Document segment »

Other XML Idiocy

elephant · Feb 4, 2026

Quite often I see decisions around creating XML schemas that involve the same mistake repeated over and over.

The persons making the decisions seem to have forgotten that XML supports attributes and that you express data in those attributes.

Compare these two fragments:

<Company>
<Name>Umbrella Corporation</Name>
<City>Ottawa</City>
<Province>Ontario</Province>
</Company>

<Company
Name="Umbrella Corporation"
City="Ottawa"
Province="Ontario" />

The former wastes space. As to why some software favors the former over the latter makes no sense to me.

No need to reply. I just like to complain.

drhowarddrfine · Feb 4, 2026

You have two different things going on there. The first says "this element contains information about a company". The second is an element with attributes that describe the element. So they're not the same thing

covacat · Feb 4, 2026

you can xslt it back and forth

cracauer@ · Feb 4, 2026

xslt... /me reaches for the crucifix.

drhowarddrfine · Feb 4, 2026

cracauer@ said:
xslt... /me reaches for the crucifix.

Yeah I really struggled with that back in the day.

cracauer@ · Feb 4, 2026

xslt must the most screwed up programming language that isn't intended to be satire.

elephant · Feb 4, 2026

covacat and drhowarddrfine both your statements are correct. Under what circumstances might you prefer an element for field data (not nested content) over an attribute?

covacat · Feb 4, 2026

well in this case id prefer attributes over child nodes

what i hate most is xml namespaces

drhowarddrfine · Feb 4, 2026

So you are putting field data inside the <Company> element for different companies that are described in the attributes? That might work but I'd be concerned that the attributes might lock you in somehow later on.

6502 · Feb 4, 2026

unitrunker said:
The former wastes space. As to why some software favors the former over the latter makes no sense to me.

Your instructions » In the forum thread on XML schemas, what does covacat say they hate most?

Entries shown »
Li2MnN2O8 (P4bm)

The starting structure is that of Na2VP2O8 (P4bm), with V replaced by Mn, P replaced by N, and Na replaced by Li.

VASP relaxed the atoms and the lattice in PBE+U, with PBE PAW potentials (Li_sv, N, O, Mn_pv), a 520 eV cutoff, Gaussian smearing of 0.05 eV, U = 3.9 eV on Mn d and 3×3×5 k-points along the computed cell's own vectors. r2SCAN was run once at that geometry, with no U, from the same starting spins. The spins are collinear and spin–orbit coupling is left out, so no moment has an orbital part. An atom's moment is the part within a sphere round it, so the atoms' moments needn't add up to the cell's. In a test, such moments on V to Ni lay typically 0.2 to 0.4 μB from measured ordered moments. In a test, a search of spin orders like the one below ended with antiparallel spins for three in four known antiferromagnets, and with parallel ones for seven in eight ferromagnets.

Computing times, on virtual CPUs of a shared Intel Xeon server
Method | k-points | Work | Runs | Total CPU time
PBE+U (VASP) | 3×3×5 | 1 cell of 26 atoms, relaxed | 4 | 36 min
r2SCAN (VASP) | 3×3×5 | 1 cell of 26 atoms, fixed geometry | 1 | 32 min
A total includes any relaxation, mostly from another method's geometry, and further runs for band edges, spin states, other properties or references, whose cells and meshes can differ.

A machine-learned potential finds that the relaxed structure, once disturbed, distorts and gains about 268 meV per atom or more. The PBE+U formation energy is against the pure elements, each relaxed by the same method but with no U on Mn. It includes the fitted corrections of Wang et al. (2021) that the Materials Project uses: −0.687 eV for each O and −1.668 eV for each Mn. In a test on known compounds, such values lay typically 0.05 eV per atom from measured enthalpies, and over 0.18 in one case of ten. It doesn't show whether the crystal is stable against other compounds.

The crystal is tetragonal, P4bm (No. 100), with a = 7.944 Å, c = 4.640 Å. These and the sites are of the conventional cell, and the computed one has 26 atoms.

Element | Site | Position | Spin moment in PBE+U (μB) | Spin moment in r2SCAN (μB)
Li | 4c | 0.1633, 0.3367, 0.6145 | 0.00 | 0.00
N | 4c | 0.3590, 0.1410, 0.9684 | 0.01 | 0.02
O | 2b | 0, 1/2, 0.7838 | 0.02 | 0.05
O | 8d | 0.2127, 0.0945, 0.8249 | −0.03 | −0.01
O | 2a | 0, 0, 0.3080 | 0.21 | 0.36
O | 4c | 0.3700, 0.1300, 0.2307 | 0.00 | 0.00
Mn | 2a | 0, 0, 0.9482 | 2.75 | 2.46

Net spin moment of the 26-atom cell: PBE+U gives 6.00 μB, r2SCAN gives 6.00 μB
Formation energy: PBE+U gives −1.007 eV/atom
Volume: PBE+U gives 11.26 Å³ per atom

In PBE+U the state given has parallel spins, and a gap at the computed k-points. Its spins started with sizes of 5 μB on Mn. The crystal was first relaxed from a start with parallel spins, and one other pattern of signs was then tried at that geometry. The first state is the one given. The other had antiparallel spins that cancel, and lay 5 meV per atom of Mn above it. So small a difference leaves the true order open. The relaxation kept the symmetry of the atoms and their starting spins. Any distortions of under 0.02 Å were then averaged out.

Result of this exercise » XML namespaces.